The play, originally written to be performed in four to six hours, has been adapted to fit within a two hour performance. Some changes include adapting the original translation to a more contemporary, aggressive and nightmarish tale in more common language.
Director Tom Woldt said what he did was fairly common of what any director would do if they chose this play. As it is a classic play, it is in the public domain, so there are not any royalties to any companies.

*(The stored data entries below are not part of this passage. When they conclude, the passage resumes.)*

Approximate values from a learned model for real and hypothetical materials (not first-principles results)

FeCrSbO6 [P42nm] by ML-r2SCAN+U → vibrational Helmholtz free energy at 200 K 67.8 meV atom⁻¹
Ba₈PdMg₂ [C2/m, #12] by ML-r2SCAN → 66 component of the elastic stiffness tensor in Voigt notation 5.9 GPa
Mg₃Ag₈Sn [R3m, #160] by ML-r2SCAN → solar absorptance at zero transmittance 23.5 %
La₃Y₅O₁₂ [I2₁2₁2₁, #24] by ML-r2SCAN and HSE06 → highest longitudinal piezoelectric coefficient g 2 mV m/N
Ni2PdBi [P4/mmm] by ML-r2SCAN → interband part of Im ε(ω) at a photon energy of 0.5 eV 41.6
amorphous Hf37Ti27Zr18La18 oxide by ML-r2SCAN+rVV10 (remark: a learned potential made the glass) → average coordination number of the cations 6.39
Li₂CeF₆ [P3̄1m, #162] by ML-r2SCAN → energy spacing of the two uppermost valence bands 0.017 eV
ScNTe [P4/nmm, #129] by ML-r2SCAN → interband part of Im ε(ω) at a photon energy of 0.75 eV 3.72
amorphous Ta75Zr17Fe8 oxide by ML-r2SCAN+rVV10 (remark: a learned potential made the glass) → average coordination number of the cations 5.76
CaIrGaLi [C2/m, #12] by ML-r2SCAN → daylight transmission at 10 nm thickness 29.5 %
SrFe₃(PO₄)(SeO₄)(OH)₆ [R3m, #160] by ML-r2SCAN+U → energy separation to the next conduction band of the same spin 0.01 eV
Y₂ZnGa₂Ge [P6̄m2, #187] by ML-r2SCAN → average sound velocity 3.47 km/s
C₁₇H₈Cl₂S₃ [C2/c, #15] by ML-r2SCAN + spin-orbit coupling → magnitude of the conduction-band spin splitting 0.0 meV
Zn₃BeTe₄ [P4̄3m, #215] by ML-r2SCAN+rVV10 → vibrational Helmholtz free energy at 50 K 29.5 meV atom⁻¹
ordered SrI₁.₅Cl₀.₅ [Pmmn, #59] by ML-r2SCAN + spin-orbit coupling → spin-orbit-induced spin splitting in the valence band 0.00 meV
Sr2TeSe [P3m1] by ML-r2SCAN+rVV10 and r2SCAN → 12 component of the elastic stiffness tensor in Voigt notation 26 GPa
amorphous Sn52Co36P12 oxide by ML-r2SCAN+rVV10 (remark: a learned potential made the glass) → average bond length 1.994 angstrom
KSn2VF8 [P21], at 300 K by ML-r2SCAN+U → percentage contribution of tunneling to thermal conductivity 42.3
Y₂O₃(110)–Cd(0001) interface by ML-r2SCAN+rVV10 (remark: this method failed a lab check) → effective work of adhesion min(W_sep, 2γ_metal) 0.80 J/m^2
Cs2Ca4Po2Pt2O13 [Pc] by ML-r2SCAN+U → 11 component of the elastic stiffness tensor in Voigt notation 120 GPa
LaPdAu₃ [P2₁/m, #11] by ML-r2SCAN → minimum unscreened plasma energy over polarizations 3.08 eV
PtSi₂O₆ [P2₁/c, #14] by ML-r2SCAN → binding energy E_pol of a hole polaron 265 meV
SrAg₃Al₃ [P2₁/m, #11] by ML-r2SCAN → electrical resistivity times electron MFP 20.0 ×10⁻¹⁶ Ω m²
IrPt₅Zn₆ [Aem2, #39] by ML-r2SCAN → cohesion energy 4.19 eV per atom
Ti2Ba4Ge3 [C2/m] by ML-r2SCAN → interband part of Im ε(ω) at a photon energy of 1.5 eV 13.8
Ba₃Pd₈Ag [R3m, #160] by ML-r2SCAN → optical reflectivity R at 633 nm 50.8 %
La₃Au₄Bi₄ [Immm, #71] by ML-r2SCAN+rVV10 → cohesion energy 4.17 eV per atom
CaCr₃S(VS₄)₃ [P2₁/m, #11] by ML-r2SCAN+U → 12 component of the elastic stiffness tensor in Voigt notation 27 GPa
V₄Re₃Si₆Mo₃ [P6₃/mcm, #193] by ML-r2SCAN → dielectric loss factor ε″ at 633 nm wavelength 25.0
LiF(100) grown on Mg₂Si(111) by ML-r2SCAN+rVV10 → dipole potential step across the interface -1.34 eV
YNiIn [P-62m] by ML-r2SCAN → vibrational Helmholtz free energy at 100 K 17.9 meV atom⁻¹
TaPdCr [P6₃/mmc, #194] by ML-r2SCAN → bulk modulus −V(∂P/∂V) 180 GPa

That also allows the director to make changes as they wish.
“I undertook making the play more manageable in length, which involved the trimming of scenes,” Woldt said. “The other thing I wanted to do involved a more artistic vision that deals with the use of language and character development to make the play a little more muscular.”
Sophomore performer Jenny Wilkerson said that she thinks the changes Woldt has made will be beneficial to the audience.
“The original translation from Norwegian is into an Old English style which can be difficult for people to understand,” Wilkerson said. “I believe that changing the language into better known English will help the audience follow the show.”
The play grew out of a Norwegian legend that was similar to a children’s story. It had to do with trolls and other Norwegian fantasy characters. Woldt said that over time, the script has been seen as more of a light-hearted romp through Norwegian folklore, making it into a fantasy dream tale.
“I think there is a darker side to this play,” Woldt said. “What we’ve done is to make some of the language more direct so the exchanges between the characters are much more aggressive. The result is that it is not so much of a fantasy tale but more of a dark nightmare of one boy’s journey to manhood.”
Sophomore performer Joshua Zieman said that he believes that Theatre Simpson will have no problem working from Woldt’s new adaptation because the cast works through the script together.
“At the beginning of each production, the director comes up with a director’s concept,” Zieman said. “The concept explains what points the director is trying to make with the production and how they are going to do so while conveying the point to the audience.”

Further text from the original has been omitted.